Capitalism against poverty

Roelofsz is one of a growing breed of philanthrocapitalists, successful business people who are using their wealth and business skills to make a positive difference to the world. They choose to be active donors, whose charitable giving is focused, strategic and collaborative. “If I donate to a charity they can’t tell me exactly how my money is being spent; I want to know that I am making a difference to a cause that matters to me.”

Trashcankidz donates 20% of all income to community-based charities working with kids. Presently the focus is on South Africa-based groups but Roelofsz plans to roll out the campaign internationally by the end of next year. “We’re not a charity. We’re a commercial venture with a social conscience.”

Dolls have been on sale for a month now and the only store in the country is the company’s adoption centre at Sandton City mall. Parents outside of Gauteng can buy dolls online, but the experience of choosing a doll, signing the adoption register and pledging to care for your new little brother or sister adds to the sense of responsibility a child develops. This is a big part of the appeal for children; raised awareness that their play can improve the life of a less fortunate child. Roelofsz says he wants to convert children into “playmanatarians”.

Inspired by the 1980s Cabbage Patch Kids dolls, Roelofsz felt there had to be a way to harness the hysteria those toys created to change the world. He felt that the ceremony involved in the adoption was important to create a personal involvement with the toy that was not present with other dolls.

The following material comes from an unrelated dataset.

First-principles data

Rb2ZrBr2Cl4 [I4/m, no. 87] / r2SCAN+rVV10 / density: 3.46 g/cm^3 / energy relative to competing phases: 2 meV atom⁻¹ / cohesion energy: 3.94 eV/atom
Mg2PdGa [P63/mmc, no. 194] / DFT (PBEsol) / density: 5.26 g/cm^3 / electronic density of states at the Fermi level N(E_F): 0.29 per eV per atom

Each doll comes with an adoption certificate and a trashcan-shaped backpack. The company’s research has shown that the ceremony involved forms a bond between a child and the doll. The new toy becomes a little brother or sister that travels with the family. “This bond is important to what we want to do. Children feel empowered by the idea that they are responsible for caring for another individual.”

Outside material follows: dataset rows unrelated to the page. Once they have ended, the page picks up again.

First-principles data

With AM05, we obtain for a (10$\bar{1}$0) slab of La$_{3}$Pt$_{2}$In$_{3}$ [P$\bar{6}$2m] (20.2 Å thick) a work function of 2.37 eV.
Calculations on a thin film exposing the (10$\bar{1}$0) face of Sc$_{3}$RhAl$_{3}$Sn$_{2}$ (ca. 12 Å thick, in the ordered crystal's own setting) with hybrid DFT (HSE06) yield a work function of 3.74 eV.
With GAM, we obtain for a (101) slab of Nb$_{8}$Ru [I4/mmm] (12.3 Å thick) a work function of 3.54 eV.
With DFT (r2SCAN), we obtain for a neutral vacancy on the Bi sublattice in a sheet of Bi$_{2}$Sb$_{2}$S$_{3}$Te$_{3}$ (20 atoms per supercell) (remark: doubtful) a work function of 5.51 eV.
Calculations on the (100) surface of HfPt8 [I4/mmm] (8.4 Å film) with DFT (r2SCAN) yield a work function of 5.31 eV.
Calculations on the (001) surface of IrPt8 [I4/mmm] (5.8 Å film) with DFT (r2SCAN) yield a work function of 5.74 eV.
With DFT (r2SCAN), we obtain for a (100) slab of Mg$_{2}$InBi [Pmmn] (10.6 Å thick) (remark: doubtful: the cells may differ in a second way, such as a distortion that only some of them made, so their differences needn't come from the stated change) a work function of 3.67 eV.
With DFT (r2SCAN), we obtain for the (010) surface of CrRh2 [Cmcm] (6.8 Å film) a work function of 4.97 eV.
With DFT-PBEsol, we obtain for a (100) slab of ZrCo$_{2}$As$_{2}$ [P4/nmm] (5.9 Å thick) a work function of 4.50 eV.
Calculations on a (11$\bar{2}$0) slab of Y$_{2}$Ni$_{2}$Te [P$\bar{6}$m2] (6.0 Å thick) with DFT-PBEsol yield a work function of 3.76 eV.
With DFT-PBEsol, we obtain for a (010) slab of CdSn$_{5}$Se$_{6}$ [C2/m] (6.3 Å thick) a work function of 4.41 eV.
Calculations on a (10$\bar{1}$0) slab of kotulskite (PdTe) (10.8 Å thick) with hybrid DFT (HSE06) yield a work function of 4.93 eV.
Calculations on a (10$\bar{1}$0) slab of Fe$_{6}$Co$_{5}$Ni [P$\bar{3}$m1] (3.4 Å thick) with hybrid DFT (HSE06) yield a work function of 4.04 eV.
With DFT (r2SCAN), we obtain for a (0001) slab of Fe$_{2}$Ir$_{3}$ [R$\bar{3}$m] (10.6 Å thick) a work function of 5.24 eV.
Calculations on a (100) slab of SrLaSi$_{4}$ [I$\bar{4}$m2] (4.4 Å thick) with r²SCAN+SOC yield a work function of 3.00 eV.
With hybrid DFT (HSE06), we obtain for the (111) surface of UAl3 [Pm-3m] (4.9 Å film) (remark: not the ground state) a work function of 3.65 eV.
With r²SCAN+rVV10, we obtain for a (10$\bar{1}$0) slab of WRu$_{5}$ [P$\bar{6}$2m] (8.2 Å thick) a work function of 4.49 eV.
With DFT (r2SCAN), we obtain for a thin film exposing the (0001) face of Co (thickness of about 15 Å, with substitution of the outermost Co by Ni) a work function of 4.95 eV.
With AM05, we obtain for a thin film exposing the (001) face of In$_{6}$GaBi$_{2}$ (ca. 8 Å thick, in the ordered crystal's own setting) a work function of 3.52 eV.
With BEEF-vdW, we obtain for the (001) surface of Sr5Sn2 [C2/c] (12.6 Å film) a work function of 3.21 eV.
With hybrid DFT (HSE06), we obtain for a (11$\bar{2}$0) slab of V$_{4}$C$_{2}$PS [P$\bar{6}$m2] (6.1 Å thick) a work function of 5.06 eV.
Calculations on a (100) slab of CaCu$_{2}$Al$_{2}$ [P4/nmm] (8.3 Å thick) with hybrid DFT (HSE06) yield a work function of 3.81 eV.
With DFT (r2SCAN), we obtain for the (11-20) surface of TiTaAlN [P-6m2] (7.5 Å film) a work function of 3.50 eV.
With DFT-PBEsol, we obtain for a (001) slab of Rb$_{2}$CoF$_{4}$ [I4/mmm] (13.7 Å thick) a work function of 2.39 eV.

Beyond the dolls, parents can download an app, available for free on iTunes, with animated back stories for each doll, and music and games for their children. As the brand grows the company will expand the content available. The idea of giving back is also driven by monthly tasks for children. “The tasks are designed to remind children that they can and do make a difference in their world.”

It has taken five years of design and development to produce a toy that is certified safe for a global market. A Trashcankidz “adoption” does not come cheap; a doll costs R499 but Roelofsz explains that less than half of the price is profit. “Each doll costs R125 at the factory gate, add on another R65 to get a doll into a store, then at least 20% is donated before we see any income. We also have limited quantities, which does add to the collectability of each doll, but that means higher costs.”

A global brand for caring

Rock musicians The Parlotones are South African brand ambassadors for Trashcankidz and Roelofsz is in negotiations with cricketer Graeme Smith to be the face of the company in India. In the research and development phase for the dolls Roelofsz had meetings with American marketers and representatives from the Disney Corporation. Interest was strong with even a mention of Justin Bieber being a global brand ambassador.

But Roelofsz says, “We weren’t ready for that kind of exposure. What would have happened? Bieber would have told his millions of supporters that he had found this amazing doll and I would suddenly have 10 million orders that I could not fill. That success would have been our failure.”

Becoming a global brand is the business strategy but spreading the message behind the dolls in South Africa comes first. In this quest the company has had its fair share of good fortune. Roelofsz tells the story of an American couple who were in South Africa to adopt a young orphan.

The family were strolling around Sandton City and came across the Trashcankidz store. “They were drawn to Samson and the similarities between his story and that of the young boy that they had adopted. The father is a minister in a church, well connected, and he was going to spread the word among congregations back home.

“He believes in what we are trying to do, and wants to help. He believes that anything done to improve the plight of a child is a worthy cause. That’s what drives us.”